Emerging Understanding
Climate Change and Water Governance Challenges in the Great Lakes Region: The Value of Baseline Knowledge and Indicators for Resilience Responses
Paper Presentation in a Themed Session Carolyn Johns, Amanda Shankland
As one of North America's most significant transboundary water regions, the Great Lakes face significant climate-related water challenges at various scales. This paper provides a historical and current overview of the climate change and water governance challenges in the Lake Ontario region, outlines the climate and water changes anticipated by climate scientists, and focuses on how community-based responses can improve governance frameworks for building climate change readiness and resilience. An adapted version of the Baseline Resilience Indicators for Communities (BRIC) framework is used, including a broader range of environmental, political and social factors and both quantitative and qualitative data at the regional and community scales to outline the significance of baseline research related to resilience challenges and responses. The paper uses the Lake Ontario region as an illustrative case study of the need to integrate technical, political and social dimensions at various scales to address challenges at the climate change and water change interface. The paper outlines how this modified framework provides a foundation for understanding how baseline research, inclusive knowledge generation, and community engagement can enhance governance and policy transformations.
Assessing Climate Vulnerabilities in the Western Upper Peninsula: Ecosystem Impact, Social Vulnerabilities and Policy Responses
Paper Presentation in a Themed Session Mercedes Asamani
The Western Upper Peninsula (WUP) of Michigan is one of the places in the world currently experiencing the impacts of climate change. This study uses a systematic content analysis of secondary data sources, such as scholarly publications, official reports, and climate projections, to investigate the WUP's vulnerability to climate impacts. The paper evaluates several sectors, including ecosystems, public health, and infrastructure, to identify critical risk areas and investigate how these vulnerabilities relate to social and economic issues. The findings reveal the variety of climate threats that the WUP faces, especially regarding public health, energy systems, and resilient infrastructure. The socioeconomic vulnerabilities of the area, such as an aging population and a dependence on extractive industries, further exacerbate the problems brought on by climate change. The study recommends that regional adaptation strategies incorporate renewable energy transitions, sustainable development practices, and active community engagement to address these vulnerabilities.

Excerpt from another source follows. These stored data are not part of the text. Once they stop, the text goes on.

When Hg3SSe2 in Cmc2_1, orthorhombic is calculated with r²SCAN, the volume is 28 Å³ per atom.
We ran r²SCAN+rVV10+SOC on LaH2I in P-3m1, trigonal (strained +1.8% in shear between [11-20] and [0001]) and found that its energy relative to the unstrained cell is 0.180 meV/atom and its shear stress is 0.154 GPa.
Calculations on a (11-20)-oriented surface of STi (space group No. 187) (9.6 Å film) with PBE yield a DOS near EF (about ±0.2 eV) of 0.879 states/eV per atom.

Calculations on a (100)-oriented surface of Co2NiSi6 (space group No. 71) (5.7 Å film) with vdW-DF-cx yield a DOS near EF (about ±0.2 eV) of 0.489 states/eV per atom.

With r2SCAN, we obtain for a sheet of VS2 (space group P-3m1) (1 layer) a DOS near EF (about ±0.2 eV) of 0.745 states/eV per atom.

Calculations on a (010)-oriented surface of Ta2W (space group No. 69) (9.2 Å film) with PBEsol yield a DOS near EF (about ±0.2 eV) of 0.980 states/eV per atom.

With rev-vdW-DF2, we obtain for a (010)-oriented surface of PdPtSi2 (space group No. 26) (6.1 Å film) a DOS near EF (about ±0.2 eV) of 0.490 states/eV per atom.

With r2SCAN, we obtain for a (111)-oriented surface of L12 Co3Ti (6.1 Å film) (remark: doubtful) a DOS near EF (about ±0.2 eV) of 0.694 states/eV per atom, a near-EF spin polarization of -63.67 % and a highest spin moment of any atom of 1.588 μB.

With LDA, we obtain for AlCo2Cu2 (space group No. 44) a DOS near EF (about ±0.2 eV) of 0.690 states/eV per atom, a near-EF spin polarization of -37.41 % and a highest spin moment of any atom of 1.420 μB.

With PBE, we obtain for a (0001) surface slab of CrSn2 (about 7 Å thick, with Mo for the outermost Cr) a DOS near EF (about ±0.2 eV) of 0.817 states/eV per atom and a highest spin moment of any atom of 3.383 μB.

With WC, we obtain for a (100)-oriented surface of LaScSi (space group No. 139) (6.5 Å film) a DOS near EF (about ±0.2 eV) of 1.489 states/eV per atom.

With LDA, we obtain for a (100) surface slab of As2Fe (about 10 Å thick, with P for the outermost As) a DOS near EF (about ±0.2 eV) of 0.514 states/eV per atom.

Calculations on a (100)-oriented surface of GeSi3TiZr (space group No. 5) (4.3 Å film) with PBE yield a DOS near EF (about ±0.2 eV) of 0.488 states/eV per atom.

With PBEsol, we obtain for TiMoN2 (space group P-3m1) (remark: doubtful) a DOS near EF (about ±0.2 eV) of 0.290 states/eV per atom.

First-principles data

hafnium zirconium tin oxide (Hf2ZrSnO8) [Pmmm]; LDA (remark: doubtful: it includes the strain energy of another functional's geometry); energy of mixing from HfSnO4 and HfZrO4 in the Pmmm structure: 2.660 meV/atom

Forecasting Climate Change Impacts on Tibetan Plateau Lakes Using Remote Sensing, SAR Altimetry, and Deep Learning
Paper Presentation in a Themed Session Atefeh Gholami
The Tibetan Plateau holds 57.2% of China's lake area and serves as a vital freshwater source for millions in Asia. Its remote lakes, minimally impacted by direct human activity, are sensitive indicators of climate change, with accelerated glacial melt and shifting precipitation patterns posing significant threats to water resources. This study integrates Sentinel-3A satellite altimetry with the Subwaveform Retracking Method and ERA5 climate models to track historical lake level changes. To predict future hydrological shifts, we developed deep learning neural network models for each lake, utilizing CMIP6 climate projections (RCP 4.5 and 8.5) and regional climate data. These neural networks allowed us to generate accurate, lake-specific forecasts of water level dynamics through the 21st century. Key findings reveal that 9 out of 10 lakes exhibit upward trends in water levels, with an average increase of approximately 0.3569 m/yr. The most significant rises were observed in Migriggyangzham Lake (+0.5259 m/yr) and Lexie Wudan Lake (+0.4895 m/yr), while Langacuo Lake showed a decline (-0.2404 m/year). The findings underscore the role of runoff from glacial melt as a consistent driver of rising water levels in northern lakes, whereas eastern lakes are mainly influenced by precipitation and runoff. In contrast, western lakes show higher sensitivity to temperature-induced glacial melt. This is the first large-scale application of deep learning to predict future lake levels on the Tibetan Plateau. By integrating historical and future climate data, this study provides key insights for water resource management and policy development to mitigate the impacts of climate change.